Panelo also allayed concerns about the matrix copies of the Manila Times and his office, saying such concerns are “trivial as the matrix published therein and the one sent to me is one and the same.”

“Our office has access to a clearer matrix that can also be obtained online apart from what was published in the Manila Times, and we decided to use that one instead of printing the one sent to my phone which was unclear,” he said, saying that he made clear to the Malacañang Press Corps that “there is only one matrix.”

As for the issue on why did he not verify the information coming from an unknown number before presenting it to the public, the Palace official said: “I have stated that I was not part of the team which obtained the information that led to the crafting of the matrix and thus, talking about and explaining the same would only amount to hearsay.”

“Knowing the President, however, as a man of intellect and a probing and thinking Chief Executive, he will not order the release of any information without proper vetting. This is clear when I said during Apr. 22 briefing that the President will not order the release of anything if he has not validated the same,” Panelo said.

Panelo added that “It appears that there is a desperate move to taint the legitimacy of the subject matrix.”
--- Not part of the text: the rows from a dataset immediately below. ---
Simulation summary

LAK on r2SCAN geometries predicts that a Zn atom (bonded to 4 O; 3.55 Å from the defect) at an O vacancy (charge +2; the missing O was bonded to 1 In and 2 Ga; nearest metals In at 2.3 Å, Ga at 2.5 Å, Zn at 2.9 Å, Ga at 3.1 Å and Ga at 3.5 Å) in a-InGaZnO<sub>4</sub> (low density, 5.53 g/cc) (remark: such values missed their lab check; a learned potential made the glass) has a quadrupole coupling C_Q of ⁶⁷Zn of -12.2 MHz.
rev-vdW-DF2 gives CCCC* → CCC* + C* on Al-terminated Al<sub>3</sub>Ti(110) (remark: this method missed its lab check; the surface itself rearranges) an activation barrier from the adsorbed reactant of 0.62 eV.
HSE06 + Boltzmann transport with a constant mean free path predicts that orthorhombic La<sub>3</sub>Pd<sub>5</sub>Si (Imma, orthorhombic) (at the r2SCAN equilibrium geometry, lattice constants ordered a < c < b) (remark: not checked against measurements) has a transverse orbital magnetoresistance Δρ/ρ (averaged over three axes, with field times mean free path at 100 T nm) of 3.0 %, a transverse orbital magnetoresistance Δρ/ρ (averaged over three axes, with field times mean free path at 1000 T nm) of 74 %, a longitudinal orbital magnetoresistance Δρ/ρ (averaged over three axes, with field times mean free path at 100 T nm) of 1.6 % and a longitudinal orbital magnetoresistance Δρ/ρ (averaged over three axes, with field times mean free path at 1000 T nm) of 31 %.
PBEsol on r2SCAN+rVV10 geometries gives a freestanding rutile-type TiO<sub>2</sub> (P42/mnm) nanosheet with (101) faces and a thickness of 7 cation layers (unpassivated) (remark: not checked against measurements; these methods wrongly put other TiO2 phases below rutile) an energy relative to the bulk rutile (P42/mnm) phase of 256.9 meV per cation.
ωB97M-V//ωB97X-D3(BJ) predicts that the gas-phase dissociation SiFBr2⁻ → SiBr2⁻ + F (remark: not checked against measurements) has a dissociation energy at 0 K of 6.24 eV.
r2SCAN+rVV10 predicts that a Hf atom (in Cl3Hf; bonded to 3 Cl, and to 2 Co of the surface) of the adsorbed product of the step HfCl4 → HfCl3* + Cl* on clean Co(0001) surface (adsorbed at an areal density of 1.19/nm²) (remark: the product may have lower forms) has a shortest bond length Hf-Cl of 2.35 Å, a longest bond length Hf-Cl of 2.38 Å, a shortest bond length Hf-Co (to the surface) of 2.36 Å, a longest bond length Hf-Co (to the surface) of 3.13 Å and a height above the adsorbate-free surface's top heavy atom of 2.2 Å.
rev-vdW-DF2 predicts that Al(acac) adsorbed on Al-terminated θ-CuAl2(001) (acac: acetylacetonate) (remark: this method missed its lab check; the surface itself rearranges) has a formation energy (against Al(s), CH4(g), H2O(g) and H2(g)) of 3.00 eV.
CCSD(T)//PBE0-D3(BJ) predicts that the gas-phase reaction SnMe3(NMe2) → SnMe2(NMe2) + Me has a bond dissociation enthalpy at 298 K of 278.2 kJ/mol.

“We will let them be. As for us, it is our duty to inform the public, for they have the right to know, that there are plans to overthrow the President and that we will protect him and this Administration to make good our vow to the electorate of delivering genuine and meaningful change to the citizenry,” he added.

As this developed, Senator Panfilo Lacson described as “unfair” the release of the alleged matrix implicating some personalities, including journalists, who are supposedly behind the plot to destabilizd the current government and oust the president.
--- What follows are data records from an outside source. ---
Calculated properties

Q: What does PBE+U give for Eu₄SrSe₅ (C2/m, no. 12)?
A: The a-axis lattice constant is 14.67 angstrom, the unit-cell edge length b is 4.424 angstrom, the unit-cell parameter c is 10.83 angstrom and the conventional unit cell angle β is 119.5 degrees.

Q: What does DFT-PBE give for HfNbTi₂O₈ (Pmmm, no. 47) (+2% isotropic strain within the (100) plane) (remark: doubtful)?
A: The near-Fermi-level density of states (DOS, window half-width ≈ 0.4 eV) is 0.309 states/eV per atom and the spin polarisation near the Fermi level is 18.81 %.

Experiment gives Sn3N4 (Fd-3m) a band gap of 1.6 eV (powder, soft X-ray absorption and emission spectroscopy).
Q: What does DFT-PBEsol give for spinel Sn3N4 (Fd-3m)?
A: The computed energy band gap is 0.54 eV.

Q: What does DFT-r2SCAN give for LaScSi₂O₇ (C2, no. 5) (+1.6% isotropic strain within the (010) plane)?
A: The electron effective mass is 2.20 m₀.

Task: estimate the PET-OMat-S (machine-learned potential) result for spinel MgIn₂Se₄.
Answer: formation energy per atom -0.71 eV atom⁻¹

Task: estimate the optB88-vdW result for AuCdSn₂ (P6̄m2, no. 187) (under uniaxial strain of -1.2% in the [112̄0] direction).
Answer: near-Fermi-level density of states (DOS, window half-width ≈ 0.2 eV) 0.477 states/eV per atom

Q: What does DFT-PBEsol give for W₂TeO₉ (P4/mmm, no. 123) (+2% isotropic strain within the (001) plane)?
A: The near-Fermi-level density of states (DOS, window half-width ≈ 0.4 eV) is 0.259 states/eV per atom, the strain-induced change in total energy is 18.94 meV per atom and the ⟨σ_∥⟩ (tension positive) is 10.68 GPa.

Measurements on InSe (phase not stated) find a density of 5.55 g/cm³.
Q: What does DFT-PBE give for rocksalt InSe?
A: The a-axis lattice constant is 5.923 angstrom, the ρ is 6.194 g/cc and the mean distance to the closest neighbouring atom is 2.962 angstrom.

Task: estimate the DFT-PBEsol result for HfVS4 (Pc).
Answer: ⟨d⟩ from the V site to its 7 NNs 2.446 angstrom

Task: estimate the DFT (LDA) result for AuBiSbCl (R3m, no. 160) (under an applied pressure of 1 GPa).
Answer: electron effective mass 0.25 m₀

Task: estimate the PET-OMAD-S+D3(BJ) (machine-learned potential) result for tetragonal NaTaO3 (P4/mbm).
Answer: K_0 149 GPa

Task: estimate the DFT (LDA) result for NbW₂MoS₈ (Pmm2, no. 25) (ε_biax = +3% in the (010) plane, all other strains zero).
Answer: computed energy band gap 0.00 eV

First-principles data

crystal  symmetry  functional  minimum direct gap minus fundamental gap from HSE06 with spin-orbit coupling [eV]  HSE06 band gap reduction due to spin-orbit coupling [eV]
ThTe2 (thorium ditelluride)  Pnma  HSE06 with spin-orbit coupling  0.00  0.31
Ag2ZnSiS4  P1  HSE06 with spin-orbit coupling  0.04  0.02
KSnSb  P63mc  HSE06 with spin-orbit coupling  0.06  0.14
GeSiH2  P213  HSE06 with spin-orbit coupling  0.05  0.02
stannite Cu2CdSnSe4  I-42m  HSE06 with spin-orbit coupling  0.00  0.07
BaHfSeS2  P212121  HSE06 with spin-orbit coupling  0.04  0.18
Ti3Pt4Sb4  I-42m  HSE06 with spin-orbit coupling  0.23  0.05
LiTl2CuSiTe4  Ima2  HSE06 with spin-orbit coupling  0.37  0.24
| Compound | Symmetry | Case | Theory | Density of states within about 0.2 eV of the Fermi level [states/eV per atom] |
|---|---|---|---|---|
| B2NP | P-3m1 | at 2 gigapascals | GFN1-xTB (tight binding) | 0.140 |
| WGeSi | I4mm | at 12 GPa | PBEsol+SOC | 0.126 |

Simulation summary

formula	space group	system	method	remark	result
am-SiO₂ with a surface OH concentration of 4.1 per nm²	-	Cl atom (in Cl2Ta; bonded to Ta; accepting an H bond from O) of the adsorbed product of the step O-H* + (O)2TaCl3* → (O)3TaCl2* + HCl (earlier: TaCl5 binds at O-H and loses Cl as HCl, then the grafted group loses Cl as HCl to another O-H), adsorbed at a surface density of 0.69 × 10¹⁴ per cm²	r²SCAN on r²SCAN+rVV10 geometries	one small patch, and a learned potential made the glass; the surface is metastable, as it has a lower form; the product may have lower forms	Bader charge on Cl in the ground state -0.61 e; Cl Bader charge (core-hole state, incl. hole charge) 0.08 e; adsorbate Bader electron gain in the core-hole state (overstates charge transfer) 0.28
Ni5Al3	Cmmm	jump of one host Al atom into a neighboring Al vacancy, 3.28 Å jump with fractional vector 0, -0.44, 0, from the 4j Al site to an equivalent one, with the a axis shorter than b	r²SCAN	not checked against measurements	saddle-point energy relative to the initial state 3.17 eV
amorphous InGaZnO4 (cooled at 3 K/ps)	-	In atom (bonded to 6 O; 4.00 Å from the defect) at an O vacancy (charge +2; the missing O was bonded to 2 In and 1 Ga; nearest metals In at 2.5 Å, In at 2.6 Å, Ga at 2.6 Å, Ga at 3.2 Å and Zn at 3.2 Å)	r²SCAN	such values missed their lab check, which had only other elements; a learned potential made the glass	C_Q(¹¹⁵In) 250 MHz; η_Q 0.37
isolated system of one neutral silver atom and one neutral indium atom	-	lowest-energy state found, μ > 0 for In(δ+) polarity	scalar-relativistic r²SCAN	-	permanent dipole moment (PDM) at R = 0.35 Å -0.78 D; permanent dipole moment (PDM) at R = 0.4 Å -0.96 D; permanent dipole moment (PDM) at R = 0.45 Å -1.02 D; permanent dipole moment (PDM) at R = 0.5 Å -0.78 D; permanent dipole moment (PDM) at R = 0.6 Å 0.74 D; permanent dipole moment (PDM) at R = 0.7 Å 0.62 D
superlattice of alternating (110) layers of perovskite SrTiO₃ and BaTiO₃	-	1 and 3 cation planes in turn, stress-free, space group Pm, pseudocubic axes a ≤ b, single domain at 0 K and fixed strain	GGA-PBEsol	the same calculation in r2SCAN+rVV10 missed its lab check; the cell is polar, so this may be a frozen ferroelectric's response; omits the quantum motion that keeps real SrTiO3 non-polar	mean static dielectric constant ε_0 78.8; out-of-plane static relative permittivity 82.7; static dielectric constant along a 69.3; static κ along the b axis 69.3; static ε_r along c 97.8
the reaction CH3CH2CH2CH3* → CH3CH2CH2CH2* + H* on W(110)	-	-	harmonic transition-state theory on r²SCAN+rVV10//rev-vdW-DF2	the same calculation in rev-vdW-DF2 missed its lab check on barriers	200 °C forward rate constant, log10(k/s⁻¹) 6.8; 300 °C forward rate constant, log10(k/s⁻¹) 7.8; 400 °C forward rate constant, log10(k/s⁻¹) 8.4; log10(k_rev/s⁻¹) at 300 °C, per site at unit coverages -1.6; log10 of the fraction of gas-phase collisions with the surface that lead to reaction at 300 °C -2.9
Au	Fm3̄m	molybdenum on the gold sublattice at the γ_us configuration for (111) slip by 1/6[112̄]	r²SCAN	not checked against measurements	ΔE_seg (site adjacent to the fault plane, nearest position, negative = segregation favored) 0.088 eV; segregation energy at the lowest-energy site near the fault (negative = bound) 0.007 eV; change in fault energy per 1% of sites, estimated for a dilute random solid solution 4.9 mJ/m²
one I-for-Al substitution 2.8 Å deep in RuAl(100) with Al termination	-	-	BEEF-vdW on rescaled rev-vdW-DF2 geometries	the same calculation in rev-vdW-DF2 missed its lab check on pure metals	substitution energy of I for Al (I referenced to gas-phase HI minus ½ H₂, Al to solid Al) 3.84 eV; energy of the impurity at this site relative to the same kind of site 5.8 Å deep (negative means more stable here) 0.49 eV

Lacson assailed the publication of the alleged “destabilization matrix” without being validated.

“I don’t think it’s fair. Because in the first place by their own admission, the matrix also came from Malacañang,” said Lacson.

“And it was published without proper validation. And as it turns out, there was something wrong in the matrix,” he added.

Liberal Party President Sen. Francis Pangilinan said there was no need to prove the matrix.

“Read between the lines. How would you prove something which was merely invented? We feel that this is again created to divert the attention,” said Pangilinan.

He said that that the matrix came out at the time when there were accusations against the President and his family.

“They did this before when there was a problem on rice, there was the Red October plot allegedly by the LP, but that was denied by the Armed Forces of the Philippines,” said the opposition leader.

He said that it has become a pattern that every time there was an accusation, the government will create a scenario that there is an ouster plot.

The supposed matrix involved journalist Ellen Tordesillas of Vera Files who allegedly uploaded the “Ang Totoong Narcolist” videos and fed it to other media organizations Rappler and Philippine Center for Investigative Journalism (PCIJ), and the National Union of People’s Lawyers (NUPL).

However, those implicated in the matrix claimed that the accusation was false, with PCIJ even saying that some of the personnel listed in the document were no longer with them, while some performed in a capacity not linked to journalism.